TASK GOAL - Please read the Btrfs message and say which device it asks about physically removing before a degraded mount.

DOCUMENT EXCERPT -
================
You don't have to, that's Btrfs problem. What's confusing to me is
that interspersed with these read errors, there are no Btrfs messages.
I'm expecting Btrfs to do something about the read error if those
sectors are in a Btrfs volume. Either Btrfs should say whether it's
fixing the problem, in either case. But I see nothing.

>
> btrfs check produces this output:
>
> root@castor:~/btrfs-progs# ./btrfs check --readonly /dev/sda
> parent transid verify failed on 5752357961728 wanted 161562 found 159746
> parent transid verify failed on 5752357961728 wanted 161562 found 159746
> checksum verify failed on 5752357961728 found B5CA97C0 wanted 51292A76
> checksum verify failed on 5752357961728 found 8582246F wanted B53BE280
> checksum verify failed on 5752357961728 found 8582246F wanted B53BE280
> bytenr mismatch, want=5752357961728, have=56504706479104
> Couldn't setup extent tree
> ERROR: cannot open file system

Seems like there should be more to the story than just one bad drive
or it'd be possible to mount minus the bad drive. Maybe sdh is
spitting out spurious data. Have you tried physically removing
/dev/sdh and then doing a degraded mount?

An entire syslog, journalctl, or dmesg might be helpful rather than excerpts.

> Like I said, the vast majority of what's on this disc is either BluRay ISOs
> that I can re-rip, stuff I don't care about recovering, or stuff that I can
> always re-mirror if I have to. Given that I'm well versed in C programming,
> I'd much rather devote my time to working with the code to resolve whatever
> problem may be happening here than re-acquiring or re-ripping what's on that
> pool.
>
> Since it took somewhere near an hour and a half to get to that SIGBUS in
> gdb, I've left my session open for anyone who may have ideas to chime in.
> Just let me know what information you need!

That part I can't help out with.

-- 
Chris Murphy
================
EXCERPTED DATA -

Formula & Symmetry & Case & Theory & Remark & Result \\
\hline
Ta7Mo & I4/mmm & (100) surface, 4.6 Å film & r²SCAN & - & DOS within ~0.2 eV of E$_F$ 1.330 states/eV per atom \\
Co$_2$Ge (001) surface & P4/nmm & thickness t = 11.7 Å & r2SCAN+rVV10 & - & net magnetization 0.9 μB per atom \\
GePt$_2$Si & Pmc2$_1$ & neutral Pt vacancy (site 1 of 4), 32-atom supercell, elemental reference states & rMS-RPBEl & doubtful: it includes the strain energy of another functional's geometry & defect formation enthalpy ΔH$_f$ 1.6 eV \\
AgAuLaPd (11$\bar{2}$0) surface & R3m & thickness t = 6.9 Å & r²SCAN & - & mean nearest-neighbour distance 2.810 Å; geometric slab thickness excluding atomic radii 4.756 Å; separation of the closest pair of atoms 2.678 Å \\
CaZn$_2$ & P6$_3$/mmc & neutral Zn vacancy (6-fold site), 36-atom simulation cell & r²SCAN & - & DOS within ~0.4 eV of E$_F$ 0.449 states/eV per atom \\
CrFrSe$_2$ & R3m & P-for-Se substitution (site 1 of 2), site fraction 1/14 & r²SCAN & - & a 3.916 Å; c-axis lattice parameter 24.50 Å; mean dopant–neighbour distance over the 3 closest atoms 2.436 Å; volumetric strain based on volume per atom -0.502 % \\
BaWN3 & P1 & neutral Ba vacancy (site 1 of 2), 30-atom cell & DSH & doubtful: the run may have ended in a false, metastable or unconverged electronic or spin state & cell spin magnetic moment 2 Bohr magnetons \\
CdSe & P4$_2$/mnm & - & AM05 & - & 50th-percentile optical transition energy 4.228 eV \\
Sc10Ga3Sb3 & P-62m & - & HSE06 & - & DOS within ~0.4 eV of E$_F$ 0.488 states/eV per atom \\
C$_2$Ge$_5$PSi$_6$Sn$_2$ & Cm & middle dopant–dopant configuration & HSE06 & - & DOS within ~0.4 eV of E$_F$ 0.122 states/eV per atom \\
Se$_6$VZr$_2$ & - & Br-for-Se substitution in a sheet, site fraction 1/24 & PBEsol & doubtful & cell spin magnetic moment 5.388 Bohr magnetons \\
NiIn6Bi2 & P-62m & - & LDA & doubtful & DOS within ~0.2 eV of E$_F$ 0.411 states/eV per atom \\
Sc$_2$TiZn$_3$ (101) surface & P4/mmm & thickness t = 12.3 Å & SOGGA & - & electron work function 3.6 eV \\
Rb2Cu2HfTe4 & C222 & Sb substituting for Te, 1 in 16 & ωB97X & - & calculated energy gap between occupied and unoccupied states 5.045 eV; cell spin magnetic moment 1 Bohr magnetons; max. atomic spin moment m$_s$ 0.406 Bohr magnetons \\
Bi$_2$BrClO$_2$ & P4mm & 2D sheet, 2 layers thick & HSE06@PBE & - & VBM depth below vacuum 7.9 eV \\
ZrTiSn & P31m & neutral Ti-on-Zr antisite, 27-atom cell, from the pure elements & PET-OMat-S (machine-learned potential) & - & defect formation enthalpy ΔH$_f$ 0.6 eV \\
================
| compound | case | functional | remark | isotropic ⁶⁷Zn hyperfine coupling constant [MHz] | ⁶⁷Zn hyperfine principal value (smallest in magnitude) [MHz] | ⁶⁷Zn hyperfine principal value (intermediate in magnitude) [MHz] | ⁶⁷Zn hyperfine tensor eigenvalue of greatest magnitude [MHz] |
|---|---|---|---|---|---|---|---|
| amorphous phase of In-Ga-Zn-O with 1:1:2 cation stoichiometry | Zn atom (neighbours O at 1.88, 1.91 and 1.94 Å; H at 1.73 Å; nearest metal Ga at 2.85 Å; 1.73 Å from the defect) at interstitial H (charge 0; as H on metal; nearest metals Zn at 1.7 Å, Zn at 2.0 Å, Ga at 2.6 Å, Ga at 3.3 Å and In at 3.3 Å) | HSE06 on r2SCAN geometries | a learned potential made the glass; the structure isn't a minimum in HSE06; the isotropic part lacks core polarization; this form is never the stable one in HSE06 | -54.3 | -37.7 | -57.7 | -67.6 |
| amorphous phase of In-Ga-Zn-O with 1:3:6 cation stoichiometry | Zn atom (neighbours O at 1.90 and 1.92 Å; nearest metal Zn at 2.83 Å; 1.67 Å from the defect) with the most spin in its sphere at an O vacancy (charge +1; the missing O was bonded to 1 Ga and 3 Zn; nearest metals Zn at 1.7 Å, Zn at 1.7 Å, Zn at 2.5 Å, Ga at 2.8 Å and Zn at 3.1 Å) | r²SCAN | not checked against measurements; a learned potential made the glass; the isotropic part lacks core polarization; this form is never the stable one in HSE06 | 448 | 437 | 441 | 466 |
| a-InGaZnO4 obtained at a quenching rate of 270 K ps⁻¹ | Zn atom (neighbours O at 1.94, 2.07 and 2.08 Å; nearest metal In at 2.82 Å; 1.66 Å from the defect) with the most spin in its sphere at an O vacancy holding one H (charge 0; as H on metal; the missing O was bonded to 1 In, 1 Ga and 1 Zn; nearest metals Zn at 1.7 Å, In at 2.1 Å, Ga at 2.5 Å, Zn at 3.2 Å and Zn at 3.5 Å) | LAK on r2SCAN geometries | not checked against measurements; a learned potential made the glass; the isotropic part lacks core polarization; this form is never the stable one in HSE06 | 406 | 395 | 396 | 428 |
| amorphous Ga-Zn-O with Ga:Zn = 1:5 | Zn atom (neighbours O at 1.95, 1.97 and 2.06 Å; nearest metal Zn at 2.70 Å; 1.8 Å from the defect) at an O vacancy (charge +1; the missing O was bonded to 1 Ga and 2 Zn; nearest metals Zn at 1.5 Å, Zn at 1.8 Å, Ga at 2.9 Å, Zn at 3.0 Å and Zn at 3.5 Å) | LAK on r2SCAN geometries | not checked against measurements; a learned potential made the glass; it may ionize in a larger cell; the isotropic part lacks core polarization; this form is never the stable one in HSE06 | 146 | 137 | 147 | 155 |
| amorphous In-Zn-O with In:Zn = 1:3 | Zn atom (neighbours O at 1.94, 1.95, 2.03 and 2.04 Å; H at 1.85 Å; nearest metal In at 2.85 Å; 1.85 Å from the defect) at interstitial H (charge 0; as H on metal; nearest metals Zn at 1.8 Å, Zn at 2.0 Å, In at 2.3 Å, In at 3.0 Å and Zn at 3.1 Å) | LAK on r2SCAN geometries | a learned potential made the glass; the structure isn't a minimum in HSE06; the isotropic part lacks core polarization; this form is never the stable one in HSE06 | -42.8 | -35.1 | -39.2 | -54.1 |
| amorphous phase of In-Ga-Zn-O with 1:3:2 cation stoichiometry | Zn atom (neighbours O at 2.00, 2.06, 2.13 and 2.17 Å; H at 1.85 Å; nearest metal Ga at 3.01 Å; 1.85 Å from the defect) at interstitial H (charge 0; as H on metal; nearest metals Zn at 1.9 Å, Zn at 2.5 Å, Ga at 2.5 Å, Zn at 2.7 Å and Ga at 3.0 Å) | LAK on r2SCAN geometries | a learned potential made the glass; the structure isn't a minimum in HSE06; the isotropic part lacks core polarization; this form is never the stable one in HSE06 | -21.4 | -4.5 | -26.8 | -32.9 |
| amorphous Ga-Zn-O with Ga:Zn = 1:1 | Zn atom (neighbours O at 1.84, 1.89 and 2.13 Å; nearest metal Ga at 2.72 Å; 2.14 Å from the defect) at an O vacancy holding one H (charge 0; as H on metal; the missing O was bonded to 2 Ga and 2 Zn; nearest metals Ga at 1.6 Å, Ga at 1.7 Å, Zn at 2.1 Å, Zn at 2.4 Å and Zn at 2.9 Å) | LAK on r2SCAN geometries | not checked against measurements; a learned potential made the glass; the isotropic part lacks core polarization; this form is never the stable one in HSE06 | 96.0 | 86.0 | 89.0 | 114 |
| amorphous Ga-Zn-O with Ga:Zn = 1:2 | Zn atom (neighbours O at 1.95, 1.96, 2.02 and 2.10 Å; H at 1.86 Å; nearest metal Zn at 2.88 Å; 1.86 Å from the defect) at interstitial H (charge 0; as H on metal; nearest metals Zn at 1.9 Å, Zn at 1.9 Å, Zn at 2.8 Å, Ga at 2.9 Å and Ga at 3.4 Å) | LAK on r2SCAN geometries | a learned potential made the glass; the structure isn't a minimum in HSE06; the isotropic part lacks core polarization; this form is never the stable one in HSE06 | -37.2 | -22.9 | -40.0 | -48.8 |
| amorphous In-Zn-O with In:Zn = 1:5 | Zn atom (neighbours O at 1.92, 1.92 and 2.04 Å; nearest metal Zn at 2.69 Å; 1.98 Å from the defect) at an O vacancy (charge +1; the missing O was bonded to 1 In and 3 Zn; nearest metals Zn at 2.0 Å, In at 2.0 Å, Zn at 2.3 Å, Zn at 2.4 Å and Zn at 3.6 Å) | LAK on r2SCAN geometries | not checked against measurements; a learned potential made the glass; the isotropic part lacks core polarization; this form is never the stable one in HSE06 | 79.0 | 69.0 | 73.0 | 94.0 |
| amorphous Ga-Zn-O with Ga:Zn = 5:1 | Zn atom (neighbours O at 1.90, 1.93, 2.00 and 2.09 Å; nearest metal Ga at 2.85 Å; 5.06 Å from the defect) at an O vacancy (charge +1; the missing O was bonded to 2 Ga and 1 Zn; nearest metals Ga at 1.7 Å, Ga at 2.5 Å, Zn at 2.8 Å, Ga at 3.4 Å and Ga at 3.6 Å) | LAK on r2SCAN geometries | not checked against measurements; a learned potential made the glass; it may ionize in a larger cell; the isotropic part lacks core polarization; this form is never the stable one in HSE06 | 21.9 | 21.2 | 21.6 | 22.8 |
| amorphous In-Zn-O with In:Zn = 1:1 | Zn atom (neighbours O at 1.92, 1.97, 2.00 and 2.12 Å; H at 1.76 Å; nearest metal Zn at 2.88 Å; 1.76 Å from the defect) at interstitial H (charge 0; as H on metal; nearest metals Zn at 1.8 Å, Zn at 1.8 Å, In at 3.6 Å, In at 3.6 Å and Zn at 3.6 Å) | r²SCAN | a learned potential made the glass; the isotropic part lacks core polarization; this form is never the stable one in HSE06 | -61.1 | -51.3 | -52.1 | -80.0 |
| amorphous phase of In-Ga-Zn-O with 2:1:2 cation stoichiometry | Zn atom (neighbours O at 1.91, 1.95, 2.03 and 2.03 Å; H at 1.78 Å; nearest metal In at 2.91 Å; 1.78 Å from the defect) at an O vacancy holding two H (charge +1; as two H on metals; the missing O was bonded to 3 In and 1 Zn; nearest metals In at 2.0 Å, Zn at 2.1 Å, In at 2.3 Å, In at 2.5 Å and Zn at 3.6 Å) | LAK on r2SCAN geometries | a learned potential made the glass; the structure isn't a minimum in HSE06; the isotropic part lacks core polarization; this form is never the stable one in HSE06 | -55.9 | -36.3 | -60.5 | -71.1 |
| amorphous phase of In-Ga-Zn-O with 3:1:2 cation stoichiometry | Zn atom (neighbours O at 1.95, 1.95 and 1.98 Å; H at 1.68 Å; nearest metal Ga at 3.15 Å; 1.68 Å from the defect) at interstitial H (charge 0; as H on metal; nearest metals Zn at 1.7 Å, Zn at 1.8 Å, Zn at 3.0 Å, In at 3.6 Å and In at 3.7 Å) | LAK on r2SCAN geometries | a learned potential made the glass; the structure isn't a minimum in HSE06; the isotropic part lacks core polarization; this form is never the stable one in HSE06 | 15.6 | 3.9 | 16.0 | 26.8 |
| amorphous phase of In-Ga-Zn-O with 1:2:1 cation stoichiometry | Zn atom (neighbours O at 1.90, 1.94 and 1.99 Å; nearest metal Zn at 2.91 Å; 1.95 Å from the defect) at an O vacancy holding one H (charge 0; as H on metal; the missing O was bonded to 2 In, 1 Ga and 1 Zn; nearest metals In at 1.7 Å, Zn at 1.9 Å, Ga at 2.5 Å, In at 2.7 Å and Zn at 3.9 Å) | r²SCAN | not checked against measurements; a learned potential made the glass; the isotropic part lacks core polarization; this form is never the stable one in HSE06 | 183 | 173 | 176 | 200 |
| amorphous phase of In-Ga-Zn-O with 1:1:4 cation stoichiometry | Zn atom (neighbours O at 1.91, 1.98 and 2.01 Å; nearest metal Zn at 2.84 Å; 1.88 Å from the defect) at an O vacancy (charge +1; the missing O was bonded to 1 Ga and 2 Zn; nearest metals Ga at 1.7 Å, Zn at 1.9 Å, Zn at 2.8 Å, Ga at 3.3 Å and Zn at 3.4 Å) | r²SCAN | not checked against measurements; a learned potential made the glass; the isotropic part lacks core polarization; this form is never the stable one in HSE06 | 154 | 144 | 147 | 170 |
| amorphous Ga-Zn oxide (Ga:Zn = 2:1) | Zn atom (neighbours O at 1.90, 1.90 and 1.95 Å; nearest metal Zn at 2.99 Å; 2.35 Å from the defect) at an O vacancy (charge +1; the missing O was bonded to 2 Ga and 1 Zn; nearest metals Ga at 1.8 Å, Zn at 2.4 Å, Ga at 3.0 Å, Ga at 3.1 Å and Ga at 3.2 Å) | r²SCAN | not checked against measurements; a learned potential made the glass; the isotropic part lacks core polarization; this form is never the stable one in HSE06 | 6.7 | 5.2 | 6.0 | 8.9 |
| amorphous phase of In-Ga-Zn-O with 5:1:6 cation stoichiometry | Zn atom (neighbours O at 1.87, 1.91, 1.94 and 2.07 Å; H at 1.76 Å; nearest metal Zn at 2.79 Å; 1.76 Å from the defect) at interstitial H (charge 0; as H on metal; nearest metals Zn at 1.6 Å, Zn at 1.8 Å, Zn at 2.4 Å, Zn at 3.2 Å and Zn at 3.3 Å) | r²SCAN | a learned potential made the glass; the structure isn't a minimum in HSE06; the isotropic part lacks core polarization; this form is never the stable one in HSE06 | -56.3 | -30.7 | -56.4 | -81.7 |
================
SOLUTION TO THIS TASK - /dev/sdh